TASK DESCRIPTION
The whole listing should be written out again exactly.

DATA PROVIDED
────────
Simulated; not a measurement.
{"formula": "SnS", "space_group": "Cmcm", "property": "lattice thermal conductivity", "of": {"temperature_K": 300}, "method": {"name": "harmonic phonons by finite displacements in r²SCAN+rVV10", "program": "Our DFT code for the forces and phonopy 4.13 for the interpolation, with our own scripts for the force constants and sums", "known_error": "In our tests of r²SCAN, 11 of 136 crystals with a measured structure had an imaginary mode, and in 7 crystals whose lowest mode was at 20i to 73i cm⁻¹, VASP's lay within 9 cm⁻¹ of it."}, "notes": ["The values leave out spin–orbit coupling."], "caution": "Some of these results are doubtful; see the notes after them.", "structure": {"cell": {"a": 3.718, "b": 11.409, "c": 5.657}, "sites": [["Sn", "4c", 0, 0.1469, 0.25], ["S", "4c", 0, 0.8034, 0.25]], "relaxed_in": "r²SCAN+rVV10", "starting_structure": "a calculated one from the Materials Project"}, "values": {"conductivity_W_per_m_K": null}, "ground_state": {"method": "r²SCAN+rVV10", "program": "our DFT code", "energy_above_hull_meV_per_atom": 112, "magnetic_order": "none"}, "notes_on_the_results": {"notes": ["No conductivity was calculated, since the Boltzmann equation needs every phonon to be real.", "There are imaginary modes at 5 of the 12 wavevectors that were calculated. The lowest calculated mode is 50i cm⁻¹ at Γ. It has 79% of its kinetic energy on S and 21% on Sn, and moves the atoms mostly along c. S moves furthest. So the crystal would distort at 0 K, unless zero-point motion prevents it. Heat can make such a structure stable, which harmonic phonons can't show.", "The remaining notes are on the crystal's structure and ground state.", "The crystal lies 112 meV per atom above another structure of this formula, a measured one (COD 8104281) in space group Pnma.", "At its size, the gap in r²SCAN+rVV10 is typically 20 to 40% too narrow, by our tests, and can be under half the real one."]}, "run_times": {"this_property": ["Our DFT code, r²SCAN+rVV10 single point (4 atoms, 480 k-points): 13 s on 4 vCPUs (AMD EPYC).", "Our DFT code, r²SCAN+rVV10 single point, 42 runs: from 7 s (4 atoms, 480 k-points) to 31 s (16 atoms, 120 k-points) on 16 vCPUs (AMD EPYC), summing to 12 min.", "Our DFT code, r²SCAN DFPT permittivity and Born charges with their ground state (4 atoms, 192 k-points, further k-points of its own for the field's response): 78 s on 4 vCPUs (Intel Xeon).", "phonopy, phonon spectrum and thermal properties from given force constants (4 atoms): 2 s on 4 vCPUs (AMD EPYC).", "phonopy, phonon density of states from given force constants (4 atoms): 2 s on 4 vCPUs (AMD EPYC).", "Together these used 3.4 vCPU-hours."]}}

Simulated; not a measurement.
{"material": "amorphous Ga₀.₈B₀.₂O₁.₀₉N₀.₂₇ on 4H-SiC", "family": "amorphous insulators on GaN and silicon carbide", "design": {"channel": "4H-SiC", "host": "Ga", "guest": "B", "share": 0.2, "nitrogen": 0.2}, "what": "one periodic stack of amorphous Ga₀.₈B₀.₂O₁.₀₉N₀.₂₇ and 4H-SiC(0001), with two interfaces", "formula": "Ga40B10C120H24N16O63Si120", "method": "Quenched from the melt with the learned potential PET-MAD, and partly relaxed in r²SCAN with the channel's inner planes held. The barriers use this stack's line-up, HSE06 edges for the channel, and dielectric-dependent PBE0 edges for the vibrating glass. The channel is two mirrored halves, whose backs are capped with hydrogen and face each other across a gap.", "check_against_measurements": {"summary": "Barriers for holes were compared with 18 photoemission values from three groups, mostly of simple oxides on GaN. A change of insulator within one group's values was 0.63 eV off, against 1.03 eV for predicting no change, but among the metal oxides alone it was hardly better than predicting no change. Barriers for electrons failed the same check (1.6 eV off, no better than no change), and oxynitrides, the interface's own dipole and the other properties are unchecked.", "properties": {"barrier for holes": {"bar": "missed, with an error in a change of 0.63 eV, where 0.5 was allowed and predicting no change gives 1.03", "least_change_taken_as_resolved": "0.65 eV"}}, "failed": {"barrier for electrons": "an error in a change of 1.63 eV, against a bar of 0.50 and 1.60 for predicting no change"}}, "known_limit": "Against 12 measured cases on GaN and SiC, ten of this method's conduction edges were within about 0.8 eV, as often high as low. MgO's was about 3 eV too low, and that of an oxide of Al and Ti 1.5 eV too high. So a change in the barrier for electrons between insulators was no better than predicting none.", "caveats": ["By our own rule, a cell is partly crystallised if its cations' strongest Bragg peak is over half a perfect crystal's. Glassy ones have 0.15 to 0.4 of it, and some lie between.", "The hybrid's gaps of these glasses can miss those of real films by about 2 eV either way. Silica's is 9.9 eV against a measured 8.9 (Afanas'ev and Stesmans, 2000), and MgO's barriers on GaN are 2.3 eV for holes and 0.1 for electrons, against a measured 1.2 and 2.8 (Supardan and colleagues, 2019)."], "quench_ps": 14.1, "partly_crystallised": false, "strongest_bragg_peak_of_the_cations": 0.213, "barriers_ev": {"electrons": -0.953, "holes": 2.144}, "r2scan_gap_at_one_k_point_ev": 1.649, "largest_force_left_ev_angstrom": 0.107, "structure_from_learned_potential": {"lattice_angstrom": [[9.228, 5.328, 0.0], [-9.228,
────────
ANSWER BELOW
Simulated; not a measurement.
{"formula": "SnS", "space_group": "Cmcm", "property": "lattice thermal conductivity", "of": {"temperature_K": 300}, "method": {"name": "harmonic phonons by finite displacements in r²SCAN+rVV10", "program": "Our DFT code for the forces and phonopy 4.13 for the interpolation, with our own scripts for the force constants and sums", "known_error": "In our tests of r²SCAN, 11 of 136 crystals with a measured structure had an imaginary mode, and in 7 crystals whose lowest mode was at 20i to 73i cm⁻¹, VASP's lay within 9 cm⁻¹ of it."}, "notes": ["The values leave out spin–orbit coupling."], "caution": "Some of these results are doubtful; see the notes after them.", "structure": {"cell": {"a": 3.718, "b": 11.409, "c": 5.657}, "sites": [["Sn", "4c", 0, 0.1469, 0.25], ["S", "4c", 0, 0.8034, 0.25]], "relaxed_in": "r²SCAN+rVV10", "starting_structure": "a calculated one from the Materials Project"}, "values": {"conductivity_W_per_m_K": null}, "ground_state": {"method": "r²SCAN+rVV10", "program": "our DFT code", "energy_above_hull_meV_per_atom": 112, "magnetic_order": "none"}, "notes_on_the_results": {"notes": ["No conductivity was calculated, since the Boltzmann equation needs every phonon to be real.", "There are imaginary modes at 5 of the 12 wavevectors that were calculated. The lowest calculated mode is 50i cm⁻¹ at Γ. It has 79% of its kinetic energy on S and 21% on Sn, and moves the atoms mostly along c. S moves furthest. So the crystal would distort at 0 K, unless zero-point motion prevents it. Heat can make such a structure stable, which harmonic phonons can't show.", "The remaining notes are on the crystal's structure and ground state.", "The crystal lies 112 meV per atom above another structure of this formula, a measured one (COD 8104281) in space group Pnma.", "At its size, the gap in r²SCAN+rVV10 is typically 20 to 40% too narrow, by our tests, and can be under half the real one."]}, "run_times": {"this_property": ["Our DFT code, r²SCAN+rVV10 single point (4 atoms, 480 k-points): 13 s on 4 vCPUs (AMD EPYC).", "Our DFT code, r²SCAN+rVV10 single point, 42 runs: from 7 s (4 atoms, 480 k-points) to 31 s (16 atoms, 120 k-points) on 16 vCPUs (AMD EPYC), summing to 12 min.", "Our DFT code, r²SCAN DFPT permittivity and Born charges with their ground state (4 atoms, 192 k-points, further k-points of its own for the field's response): 78 s on 4 vCPUs (Intel Xeon).", "phonopy, phonon spectrum and thermal properties from given force constants (4 atoms): 2 s on 4 vCPUs (AMD EPYC).", "phonopy, phonon density of states from given force constants (4 atoms): 2 s on 4 vCPUs (AMD EPYC).", "Together these used 3.4 vCPU-hours."]}}

Simulated; not a measurement.
{"material": "amorphous Ga₀.₈B₀.₂O₁.₀₉N₀.₂₇ on 4H-SiC", "family": "amorphous insulators on GaN and silicon carbide", "design": {"channel": "4H-SiC", "host": "Ga", "guest": "B", "share": 0.2, "nitrogen": 0.2}, "what": "one periodic stack of amorphous Ga₀.₈B₀.₂O₁.₀₉N₀.₂₇ and 4H-SiC(0001), with two interfaces", "formula": "Ga40B10C120H24N16O63Si120", "method": "Quenched from the melt with the learned potential PET-MAD, and partly relaxed in r²SCAN with the channel's inner planes held. The barriers use this stack's line-up, HSE06 edges for the channel, and dielectric-dependent PBE0 edges for the vibrating glass. The channel is two mirrored halves, whose backs are capped with hydrogen and face each other across a gap.", "check_against_measurements": {"summary": "Barriers for holes were compared with 18 photoemission values from three groups, mostly of simple oxides on GaN. A change of insulator within one group's values was 0.63 eV off, against 1.03 eV for predicting no change, but among the metal oxides alone it was hardly better than predicting no change. Barriers for electrons failed the same check (1.6 eV off, no better than no change), and oxynitrides, the interface's own dipole and the other properties are unchecked.", "properties": {"barrier for holes": {"bar": "missed, with an error in a change of 0.63 eV, where 0.5 was allowed and predicting no change gives 1.03", "least_change_taken_as_resolved": "0.65 eV"}}, "failed": {"barrier for electrons": "an error in a change of 1.63 eV, against a bar of 0.50 and 1.60 for predicting no change"}}, "known_limit": "Against 12 measured cases on GaN and SiC, ten of this method's conduction edges were within about 0.8 eV, as often high as low. MgO's was about 3 eV too low, and that of an oxide of Al and Ti 1.5 eV too high. So a change in the barrier for electrons between insulators was no better than predicting none.", "caveats": ["By our own rule, a cell is partly crystallised if its cations' strongest Bragg peak is over half a perfect crystal's. Glassy ones have 0.15 to 0.4 of it, and some lie between.", "The hybrid's gaps of these glasses can miss those of real films by about 2 eV either way. Silica's is 9.9 eV against a measured 8.9 (Afanas'ev and Stesmans, 2000), and MgO's barriers on GaN are 2.3 eV for holes and 0.1 for electrons, against a measured 1.2 and 2.8 (Supardan and colleagues, 2019)."], "quench_ps": 14.1, "partly_crystallised": false, "strongest_bragg_peak_of_the_cations": 0.213, "barriers_ev": {"electrons": -0.953, "holes": 2.144}, "r2scan_gap_at_one_k_point_ev": 1.649, "largest_force_left_ev_angstrom": 0.107, "structure_from_learned_potential": {"lattice_angstrom": [[9.228, 5.328, 0.0], [-9.228,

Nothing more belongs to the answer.